PVC demand is strong as processors build inventories after an extended period of resin shortage at the end of 2013. Local producer Pequiven’s PVC plant is running normally, while regularised resin imports are contributing to improved availability, sources said.
However, participants noted some erratic resin shipments that arrived off-schedule or not in line with the volumes requested.
PVC is being sold to private industry in a mix of 75% domestic resin and 25% imported.
The average domestic price for either pipe-grade or general purpose (GP) is gauged at $1,568/tonne DEL (delivered), with Pequiven’s list prices of domestic PVC at $1,548/tonne DEL and of imported resin at $1,627/tonne DEL.
The spread between the prices of domestic and imported material has narrowed significantly, reducing the previous strong preference for the much cheaper domestic resin. In December, Pequiven’s scarce domestic PVC was selling at $496/tonne DEL for pipe grade and at $520/tonne DEL for GP grades, and imported resin at $1,627/tonne DEL for both pipe and GP grades.

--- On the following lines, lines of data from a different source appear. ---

Relaxed structures: C2/m MnPS3(001) on Cmcm KCuO2(110)

2 cells of MnPS3(001) on 2 of KCuO2(110), with [1-10] along [1-10]; the film is strained by +3.6% and +2.6% in the plane and −3.4% along its normal. The learned potential PET-MAD placed the film on the substrate, for up to three pairs of terminations. DFT then relaxed up to 6 Å on each side of the interface, with the rest of the substrate held and the rest of the film rigid, and the same atoms of each slab alone.

The interface (24 Cu, 24 K, 12 Mn, 48 O, 12 P and 36 S atoms), relaxed in r2SCAN+rVV10:
156
Lattice="0 6.1815 0 -10.8126 0 0 0 0 56" pbc="T T F"
K -6.756 0.856 7.383
K -1.35 0.856 7.383
O -10.794 5.05 8.272
O -5.388 5.05 8.272
O -8.122 5.05 8.277
O -2.715 5.05 8.277
Cu -9.458 3.853 8.518
Cu -6.755 3.885 8.522
Cu -4.052 3.853 8.518
Cu -1.349 3.885 8.522
O -8.094 2.685 8.81
O -5.417 2.684 8.805
O -2.688 2.685 8.81
O -0.011 2.684 8.805
K -9.461 0.643 9.829
K -4.054 0.643 9.829
K -6.757 2.689 11.395
K -1.351 2.689 11.395
O -10.787 0.595 12.251
O -8.135 0.595 12.251
O -5.381 0.595 12.251
O -2.729 0.595 12.251
Cu -9.461 5.602 12.687
Cu -4.055 5.602 12.687
Cu -6.758 5.657 12.667
Cu -1.352 5.657 12.667
O -8.084 4.483 13.103
O -5.432 4.483 13.103
O -2.678 4.483 13.103
O -0.025 4.483 13.103
K -9.461 2.365 13.888
K -4.055 2.365 13.888
K -6.758 4.209 15.498
K -1.352 4.209 15.498
O -10.787 2.091 16.284
O -8.135 2.091 16.284
O -5.381 2.091 16.284
O -2.729 2.091 16.284
Cu -9.461 0.916 16.72
Cu -4.055 0.916 16.72
Cu -6.758 0.972 16.699
Cu -1.352 0.972 16.699
O -8.084 5.979 17.135
O -5.432 5.979 17.135
O -2.678 5.979 17.135
O -0.025 5.979 17.135
K -9.461 3.862 17.921
K -4.055 3.862 17.921
K -6.758 5.705 19.53
K -1.352 5.705 19.53
O -10.787 3.588 20.316
O -8.135 3.588 20.316
O -5.381 3.588 20.316
O -2.729 3.588 20.316
Cu -6.758 2.468 20.731
Cu -1.352 2.468 20.731
Cu -9.461 2.413 20.752
Cu -4.055 2.413 20.752
O -8.084 1.294 21.167
O -5.432 1.294 21.167
O -2.678 1.294 21.167
O -0.025 1.294 21.167
K -9.461 5.358 21.953
K -4.055 5.358 21.953
K -6.758 1.02 23.563
K -1.352 1.02 23.563
O -10.787 5.084 24.349
O -8.135 5.084 24.349
O -5.381 5.084 24.349
O -2.729 5.084 24.349
Cu -9.461 3.909 24.784
Cu -4.055 3.909 24.784
Cu -6.758 3.965 24.764
Cu -1.352 3.965 24.764
O -8.084 2.8 25.204
O -5.431 2.801 25.204
O -2.679 2.799 25.199
O -0.024 2.799 25.199
K -9.458 0.706 26.063
K -4.057 0.707 26.058
K -1.348 2.738 27.637
K -6.758 2.75 27.661
O -10.796 0.7 28.617
O -8.128 0.707 28.642
O -5.388 0.702 28.633
O -2.723 0.693 28.599
Cu -9.462 5.687 28.936
Cu -6.759 5.725 28.949
Cu -4.056 5.681 28.928
Cu -1.353 5.715 28.912
O -8.096 4.531 29.215
O -5.423 4.529 29.221
O -2.689 4.518 29.171
O -0.015 4.523 29.178
K -4.03 2.523 30.041
K -9.478 2.536 30.058
S -6.615 0.592 32.878
S -10.301 0.701 32.896
S -2.929 0.705 32.892
S -1.207 3.668 32.862
S -8.34 3.8 32.922
S -4.886 3.803 32.932
P -1.209 1.699 33.386
P -6.615 4.798 33.38
Mn -8.412 1.7 34.499
Mn -4.821 1.691 34.501
Mn -10.226 4.781 34.488
Mn -3.005 4.792 34.488
P -1.206 1.695 35.573
P -6.613 4.791 35.571
S -10.302 2.685 36.069
S -2.93 2.686 36.057
S -6.616 2.812 36.076
S -8.338 5.78 36.058
S -4.894 5.78 36.07
S -1.209 5.894 36.067
S -8.394 1.64 39.285
S -4.744 1.718 39.285
S -1.231 1.718 39.292
S -2.988 4.731 39.285
S -10.151 4.809 39.285
S -6.637 4.808 39.292
P -2.99 2.723 39.787
P -8.396 5.814 39.787
Mn -10.194 2.726 40.847
Mn -6.594 2.718 40.847
Mn -4.787 5.816 40.847
Mn -1.188 5.809 40.847
P -2.985 2.72 41.907
P -8.391 5.811 41.907
S -10.15 0.635 42.402
S -6.637 0.635 42.409
S -2.987 0.713 42.409
S -4.744 3.726 42.402
S -1.23 3.726 42.409
S -8.393 3.804 42.409
S -10.177 2.659 45.562
S -6.527 2.737 45.562
S -3.013 2.737 45.57
S -4.77 5.75 45.562
S -8.42 5.827 45.57
S -1.121 5.828 45.562
P -10.179 0.652 46.064
P -4.772 3.742 46.064
Mn -2.97 0.646 47.124
Mn -6.57 0.654 47.124
Mn -8.377 3.737 47.124
Mn -1.164 3.745 47.124
P -10.174 0.649 48.184
P -4.768 3.74 48.184
S -8.419 1.654 48.687
S -4.77 1.732 48.687
S -1.12 1.655 48.679
S -6.527 4.745 48.679
S -3.013 4.745 48.687
S -10.176 4.823 48.687

The strained slab of C2/m MnPS3(001) alone (12 Mn, 12 P and 36 S atoms), relaxed in r2SCAN+rVV10:
60
Lattice="0 6.1815 0 -10.8126 0 0 0 0 28.8" pbc="T T F"
S -6.614 0.584 6.521
S -10.3 0.708 6.524
S -2.927 0.707 6.522
S -1.207 3.674 6.52
S -8.334 3.799 6.523
S -4.894 3.798 6.524
P -1.207 1.695 7.018
P -6.614 4.785 7.018
Mn -8.418 1.701 8.107
Mn -4.815 1.693 8.107
Mn -10.222 4.784 8.107
Mn -3.011 4.791 8.107
P -1.205 1.694 9.201
P -6.612 4.785 9.201
S -10.3 2.686 9.693
S -2.932 2.685 9.679
S -6.615 2.804 9.693
S -8.338 5.776 9.678
S -4.893 5.776 9.692
S -1.21 5.895 9.694
S -8.398 1.633 12.838
S -4.748 1.711 12.838
S -1.234 1.711 12.845
S -2.991 4.724 12.838
S -10.154 4.802 12.838
S -6.641 4.802 12.845
P -2.993 2.717 13.34
P -8.4 5.807 13.34
Mn -10.197 2.719 14.4
Mn -6.597 2.711 14.4
Mn -4.791 5.81 14.4
Mn -1.191 5.802 14.4
P -2.988 2.714 15.46
P -8.395 5.805 15.46
S -10.154 0.629 15.955
S -6.64 0.629 15.962
S -2.991 0.707 15.962
S -4.747 3.72 15.955
S -1.234 3.719 15.962
S -8.397 3.797 15.962
S -10.18 2.653 19.115
S -6.531 2.73 19.115
S -3.017 2.73 19.123
S -4.774 5.743 19.115
S -8.423 5.821 19.123
S -1.124 5.821 19.115
P -10.182 0.645 19.617
P -4.776 3.736 19.617
Mn -6.573 0.648 20.677
Mn -2.974 0.64 20.677
Mn -8.38 3.731 20.677
Mn -1.167 3.738 20.677
P -10.177 0.642 21.738
P -4.771 3.733 21.738
S -8.423 1.648 22.24
S -1.124 1.648 22.232
S -4.773 1.726 22.24
S -6.53 4.739 22.232
S -3.017 4.739 22.24
S -10.18 4.816 22.24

Other related products and additives remain scarce, however, because of red tape to obtain import licences and to purchase foreign currency.
Although the official exchange rate is Venezuelan bolivars (Bs) 6.30/$1, importers can buy US dollars auctioned by the Central Bank at about Bs12.30/$1. Additionally, US dollars are currently offered in the parallel market at above Bs80/$1.